As a generational cohort, their outlook on life and preferences have been shaped by growing up in an environment very different to their parents, characterised by the emergence and growth of the internet, along with rapidly changing social attitudes. Typically, the term "millennial" has greater applicability in established markets, most notably the US, UK and western Europe, as the experiences of those born after 1980 in these countries are the most similar.
Millennials' influence in society has grown with the size of their generation. For instance, in 2015 they became the largest generation in the US workforce, with 75.4 million Millennial workers compared to 74.9 million in Generation X (Pew 2015), and they are an increasing proportion of the market for many goods and services – Forbes Magazine estimated that US Millennials alone will have $200bn in spending power by 2017 (Forbes 2015).

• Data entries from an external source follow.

We ran PET-OMat-S (machine-learned potential) on La2ScAlO6 (#6) and found that its lowest optical-branch frequency at the BZ center (negative for an imaginary mode) is 80.79 1/cm.
We ran PET-OMat-S (machine-learned potential) on Sc2CrFeO6 (#146) and found that its lowest optical-branch frequency at the BZ center (negative for an imaginary mode) is 185.2 1/cm.
When W2Ta (#69) is calculated with DFT (PBEsol), the lowest optical-branch frequency at the BZ center (negative for an imaginary mode) is 119.5 1/cm.
We ran PET-OMat-S+D3(BJ) (machine-learned potential) on ZrSSe (C2/m) and found that its lowest optical-branch frequency at the BZ center (negative for an imaginary mode) is 67.86 1/cm.
We ran DFT (PBEsol) on dolomite-type BaB2TiO6 (+3% uniaxial strain along [0001], other dimensions held) and found that its lowest optical-branch frequency at the BZ center (negative for an imaginary mode) is 85.86 1/cm, its average ε∞ is 4.124, its polarization-averaged long-wavelength refractive index is 2.031 and its birefringence n∥ − n⊥ relative to the optic axis is -0.256.
We ran PET-OMat-S (machine-learned potential) on CaPd2As2 (#139) (-1.5% biaxial strain in the (001) plane) and found that its lowest optical-branch frequency at the BZ center (negative for an imaginary mode) is 37.33 1/cm.
When GeSn2N4 (#6) is calculated with PET-OMat-S (machine-learned potential), the lowest optical-branch frequency at the BZ center (negative for an imaginary mode) is -138.4 1/cm.
When zinc-blende AlAs (F-43m) (-1% biaxial strain in the (001) plane) is calculated with LAK, the lowest optical-branch frequency at the BZ center (negative for an imaginary mode) is 366.7 1/cm.
We ran PBE+D3(BJ) on Te-I (-1.5% uniaxial strain along [11-20]) and found that its lowest optical-branch frequency at the BZ center (negative for an imaginary mode) is 76.52 1/cm.
When InAl2N3 (#156) (+1% uniaxial strain along [11-20]) is calculated with DFT (PBE), the lowest optical-branch frequency at the BZ center (negative for an imaginary mode) is 106.8 1/cm.
When MgZn4S3Se2 (#160) is calculated with PET-MAD-S 1.6+D3(BJ) (machine-learned potential), the lowest optical-branch frequency at the BZ center (negative for an imaginary mode) is 38.20 1/cm.
When ordered Al0.75In0.25N (#215) (on the lattice of InGa3N4) is calculated with PET-OMat-S (machine-learned potential), the lowest optical-branch frequency at the BZ center (negative for an imaginary mode) is 195.2 1/cm.
When MgSc2O4 (#139) is calculated with rigid-ion Morse (force field), the lowest optical-branch frequency at the BZ center (negative for an imaginary mode) is -218.8 1/cm.
When Li3PbGaTe4 (#215) is calculated with BLYP, the lowest optical-branch frequency at the BZ center (negative for an imaginary mode) is 14.05 1/cm.
We ran DFT (LDA) on ordered Ga0.25Al0.75As (#8) (+1.5% shear strain between [001] and [010]) and found that its lowest optical-branch frequency at the BZ center (negative for an imaginary mode) is 62.57 1/cm.
We ran DFT (r2SCAN) on Sc2InN3 (#164) (+1% uniaxial strain along [0001]) and found that its lowest optical-branch frequency at the BZ center (negative for an imaginary mode) is 119.6 1/cm, its average ε∞ is 8.406, its polarization-averaged long-wavelength refractive index is 2.899 and its birefringence n∥ − n⊥ relative to the optic axis is -0.029.
We ran DFT (r2SCAN) on ordered Sn0.5Ge0.5 (#194) and found that its lowest optical-branch frequency at the BZ center (negative for an imaginary mode) is 64.98 1/cm.
When BN (#42) (+2% uniaxial strain along [010], other dimensions held) is calculated with vdW-DF-cx, the lowest optical-branch frequency at the BZ center (negative for an imaginary mode) is 703.4 1/cm.
When ordered Mg0.5Cd0.5S (#160) is calculated with DFT (PBEsol), the lowest optical-branch frequency at the BZ center (negative for an imaginary mode) is 57.74 1/cm.
When CdHfBi2 (#166) is calculated with DFT (PBE), the lowest optical-branch frequency at the BZ center (negative for an imaginary mode) is 14.00 1/cm.
When Bi4Sb2Te9 (C2/m) is calculated with PET-OMat-S+D3(BJ) (machine-learned potential), the lowest optical-branch frequency at the BZ center (negative for an imaginary mode) is 26.94 1/cm.
When AuAlTe2 (#164) is calculated with MACE-MPA-0 (machine-learned potential), the lowest optical-branch frequency at the BZ center (negative for an imaginary mode) is 32.80 1/cm.
We ran MACE-MPA-0+D3(BJ) (machine-learned potential) on Ga8Te2Se5S (#6) and found that its lowest optical-branch frequency at the BZ center (negative for an imaginary mode) is 20.98 1/cm.
When CsKSn2Br6 (P4/mmm) is calculated with SevenNet-l3i5 (machine-learned potential), the lowest optical-branch frequency at the BZ center (negative for an imaginary mode) is -36.54 1/cm.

As a result they are a key interest group for many clients, and a lot of research and thought pieces claim to reveal their preferences and tastes.
The Ipsos Point of View explores the myths and realities of the Millennial Generation, posing the key questions that any generational analysis will need to address:
Is the observed millennial difference cohort-based (unique to this generation), or age-based (true of all young people, regardless of generation)?
How do Millennials compare to Generation X in the nineties, when Gen X were the age Millennials are now?
How do older millennials differ from younger millennials? A number of classifications split Millennials into smaller groups, often according to how "digitally native" their formative experiences were.
Whilst there is a broad consensus on when the Millennial generation started, there is less agreement on when it ends. Whilst some organisations currently do not define an end-date for the Millennial generation, others have argued that a new generation (tentatively called "Generation Z") began between 1995 and 2000 (Pew, McCrindle). The Ipsos definition for Generation Z is those born from 1996 onwards. It will be some years before the characteristics of this next generation can be defined, as whenever the generational cut-off is set, the majority of this generation are aged under 18 and so are currently excluded from most quantitative research.